Rabbinical College Bustling, Resort Plans Growing

GREENFIELD PARK – Education, and recreation, are springing up from the ashes of a ravaged Catskill jewel. Rabbinical college students are already bustling about the classrooms in the lower level of the former Native American museum on the grounds of the Tamarack Lodge, according to Yeshiva of Ocean's attorney Jeff Kaplan. And existing townhouses adjacent to the college offer dormitory accommodations, although Kaplan said he didn't know if they were occupied yet.

Above the classrooms, the upper story awaits Wawarsing planning board approval to become an apartment for the college's dean Rabbi Miller, Kaplan said. Once that mixed-use application is permitted, the school will be in full swing, he added.

Outside the windows, however, lies the bleak landscape left after an April 2012 inferno burned through most of the 40-or-so buildings on the Tamarack's 246 acres. Nature has taken its course and weeds and grasses mask some of the destruction, but it's obvious that whoever wants to clean up the property has their hands full.

"The Tamarack land is a mess," Kaplan acknowledges. "It is full of vacant buildings that need to be taken down. It's an expensive task since possible asbestos abatement has to be taken into consideration as well."

The property's next-door neighbor, Greenfield Resorts LLC, has bought all 246.5 acres and is hoping to expand its seasonal homes onto that property.

Greenfield Resorts asked the Wawarsing planning board on Nov. 19 to allow subdividing the property into two parcels: one, measuring about 25 to 30 acres, would include the rabbinical college (enrolling 40 to 60 young men) and the townhomes; the remaining land would be targeted for development into a seasonal summer colony of townhomes, according to papers filed with the town. The board acquiesced, granting a waiver to not include the two-foot topography lines on the site map for lot one.

In regards to the Yeshiva of Ocean lot, a more detailed map of lighting and landscaping was submitted to the board for their review, and questions were raised regarding driveway right-a-ways and ownership that have yet to be ironed out. Kaplan said he is planning on having all final map revisions for next months' meeting; including flyovers and ground surveying , after which dates will be set for public hearings.

Greenfield Resorts, based in Lakewood, NJ, owns Greenfield Meadows at 32 Tamarack Road. The colony includes about fifty houses, each with white siding and curtains or blinds in all the windows, even those in the basement. The large size of the homes somewhat contradicts their description as bungalows. The colony has thrived, and so Greenfield Resorts wants to expand.

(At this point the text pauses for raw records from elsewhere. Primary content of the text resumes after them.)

Computed values

monoclinic Ge5SnSiC5 (space group Pm), uniaxial strain ∥ [010]: -1%; r2SCAN; density of states within about 0.4 eV of the Fermi level 0.126 states/eV per atom
monoclinic HfZr5N6 (space group C2/m), uniaxial strain ∥ [010]: +1.5%; LDA; density of states within about 0.4 eV of the Fermi level 0.321 states/eV per atom
orthorhombic TiW2NbO8 (space group Pmmm), at the lattice parameters of TiV2NbO8; PBE; density of states within about 0.4 eV of the Fermi level 0.560 states/eV per atom; spin polarisation near the Fermi level 0.98 %
monoclinic NbTi3O8 (space group C2/m), (001) in-plane biaxial strain of -3%; PBEsol (remark: doubtful); density of states within about 0.4 eV of the Fermi level 0.326 states/eV per atom
orthorhombic AlB5As6 (space group Amm2); LDA; density of states within about 0.4 eV of the Fermi level 0.064 states/eV per atom
monoclinic MoReS2Se2 (space group Pm); PBE+D3(BJ); density of states within about 0.4 eV of the Fermi level 0.186 states/eV per atom
rhombohedral Co2OS (space group R-3m), collinear AFM, moments changing sign from one (0001) plane to the next; PBEsol (remark: doubtful); density of states within about 0.4 eV of the Fermi level 1.218 states/eV per atom
trigonal ordered Ge0.5SiSn0.5C (space group P3m1), (0001) in-plane biaxial strain of +1.5%; optB88-vdW; density of states within about 0.4 eV of the Fermi level 0.091 states/eV per atom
When OsSi (Pm-3m) is measured, a = 2.963 Å (CsCl type) and the density is 13.98 g/cm³ (CsCl type). At the DFT (PBEsol) level, CsCl-type osmium monosilicide shows a lattice constant a of 2.938 Å, a density ρ of 14.29 g/cm³, an average distance from each atom to its closest neighbor of 2.545 Å and a mean interatomic distance between osmium and its 8 nearest neighbouring atoms of 2.545 Å. Experimentally, MgPd (Pm-3m) has a = 3.17 Å (B2). At the DFT (PBEsol) level, B2 MgPd shows a lattice constant a of 3.142 Å, a density ρ of 7.001 g/cm³ and an average distance from each atom to its closest neighbor of 2.721 Å. Experimentally, unstrained CdS (P63mc) has a = 4.137, c = 6.716 Å (300 K) and a density of 4.82 g/cm³ (300 K). At the DFT (PBEsol) level, greenockite (cadmium sulfide) (+0.5% biaxial strain in the (0001) plane) shows a lattice constant a of 4.150 Å, a unit cell dimension c of 6.689 Å, a density ρ of 4.808 g/cm³, an average distance from each atom to its closest neighbor of 2.530 Å, a minimum distance from Cd to its nearest neighbors of 2.530 Å and a longest Cd–neighbour distance in the first coordination sphere of 2.533 Å. When unstrained AlAs (cubic, F-43m) is measured, the density is 3.76 g/cm³ (300 K). When unstrained AlAs (zincblende, F-43m) is measured, a = 5.661 Å (298 K). At the DFT (PBEsol) level, zinc-blende AlAs [F-43m] (+0.5% uniaxial strain along [111]) shows a lattice constant a of 5.679 Å, a density ρ of 3.695 g/cm³, an average distance from each atom to its closest neighbor of 2.458 Å, a minimum distance from As to its nearest neighbors of 2.458 Å, a longest As–neighbour distance in the first coordination sphere of 2.463 Å and a mean ε_trans of -0.106 %.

transition-state theory on r²SCAN+rVV10 (no better than guessing on published processes) gives the initial uptake of Mo(C6H6)2 with no inhibitor on clean Mo(110) vs. SiOCH modelled as methylated a-SiO2 with 2.8 Si-CH3/nm² and 1.4 OH/nm² (precursor supplied at 10 Pa) (remark: this method missed its lab check on sticking probabilities; first steps on ideal surfaces, not a film's selectivity; one patch of a glass that a learned potential made; the slab may have a lower form; this approach missed its lab check on selectivity; uptake on Mo(110) may be too high; uptake on SiOCH may be too low) a log10 of the uptake rate on Mo(110) over that on SiOCH (150 °C) of 13.5.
Calculated properties

crystal & system & theory & remark & energy of the initial state relative to the neutral dangling bond alone, H2 in the gas and a hole at the valence edge of 4H-SiC [eV] & energy of the transition state relative to the neutral dangling bond alone, H2 in the gas and a hole at the valence edge of 4H-SiC [eV] & energy of the final state relative to the neutral dangling bond alone, H2 in the gas and a hole at the valence edge of 4H-SiC [eV] \\
\hline
Si dangling bond backed by two C and one N near the nitrided SiO₂/4H-SiC(112̄0) interface & 0.6 Å into the 4H-SiC from interface 1, total charge +1, reaction: Si-H + H on an anion → bare Si + H2 & HSE06 & one path at one site in one model; this method missed its lab check & -3.27 & -1.15 & -1.55 \\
Computed values

According to G0W0 with the Wannier-Mott model (from r2SCAN), orthorhombic strontium stannate (Pnma) has a lowest direct exciton energy (G0W0+BSE) of 3.87 eV.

Simulation summary

Sr3Ni6Si2P4 (Immm) | DFT-r2SCAN | shortest Ni–P distance 2.22 Å | shortest Ni–Si distance 2.28 Å | shortest Sr–P distance 3.15 Å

Computed values

Q: What does AK13 give for Cl substituting for I (site 1 of 4) in Rb2FeI4 in P21 (1 in 16)?
A: The total magnetization of the cell is 16 μB and the highest spin moment of any atom is 3.552 μB.

Task: estimate the r²SCAN+SOC result for the (11-20) PtPd surface in P-6m2 (4.1 Å thick film) (remark: doubtful).
Answer: DOS near E_F (about ±0.2 eV) 2.012 states/eV per atom

Q: What does DFT-HSE06 give for the In_Al defect in Sr2PdZnAl6 in R-3 (substitution level 1/24)?
A: The DOS near E_F (about ±0.4 eV) is 0.233 states/eV per atom.

Q: What does DFT-HSE06 give for the (100) ScPtCu surface in I4mm (8.4 Å thick film)?
A: The DOS near E_F (about ±0.2 eV) is 0.287 states/eV per atom.

Q: What does MEAM (force field) give for the (11-20) Pt3Ni5 surface in R3m (5.3 Å thick film)?
A: The γ_surf is 1.97 J m⁻².

Q: What does DFT-r2SCAN give for the (110) TaNb9 surface in P4/mmm (9.2 Å thick film)?
A: The average nearest-neighbor distance ⟨d_NN⟩ is 2.757 Å, the film thickness measured between the outermost atomic centers is 6.854 Å and the smallest interatomic separation is 2.727 Å.

Q: What does DFT-PBEsol give for the Ru_Nb defect in Cr3Si-type Nb3Pt (substitution level 1/24)?
A: The substitution energy E_sub is 0.07 eV.

Q: What does N12 give for the Pd_Au (q = 0) defect in Pd5AuIn4 in P4/mmm (cell size N_atoms = 40)?
A: The DOS near E_F (about ±0.4 eV) is 0.346 states/eV per atom.

Q: What does DFT-PBEsol give for Mg7ReP4N12 in P1 (near pair) (remark: doubtful)?
A: The calculated largest gap near E_F is 0.910 eV.

Q: What does DFT-PBEsol give for the Y_i (q = 0) defect in Y2Zn4GaAl3 in P-4m2 (30-atom host supercell, chemical potentials taken from the elemental phases)?
A: The formation energy E_f is 3.59 eV.

Q: What does r²SCAN+D3(BJ) give for a neutral Ca vacancy in CaSO4 in I41/a (24-atom cell)?
A: The total magnetization of the cell is 2 μB and the highest spin moment of any atom is 0.200 μB.

Q: What does DFT-PBEsol give for the (010) surface of PdPt3Ge2 in Pmc21 (15.2 Å film)?
A: The workfunction is 4.97 eV.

"The benefit to the town is the use of the property," Kaplan said. Rather than lying stagnant, with a back-tax bill estimated between $400,000 and $500,000, the land will be cleaned up and put back on the tax rolls, he added. Although the school will be exempt from taxes, Kaplan said it is "doubtful" that the townhouse colony would be exempt.

Google "Tamarack Lodge Greenfield Park NY" and one quickly gets a feel for what was once there. The Tamarack Lodge started out as a boarding house in the 1920s, and by the 1940s was a premier summer vacation destination. A postcard from 1939 displays a touched-up photograph of the resort's air-conditioned, Tudor-style "Playtorium". On the back, someone had written, "Hello Everybody. Having a grand time. There's about six women to one guy." Dig further on the Web, and one finds reports of ghostly sightings on the grounds... as well as reviews of a new "rock opera" performed there in 1968 by a group called The Who.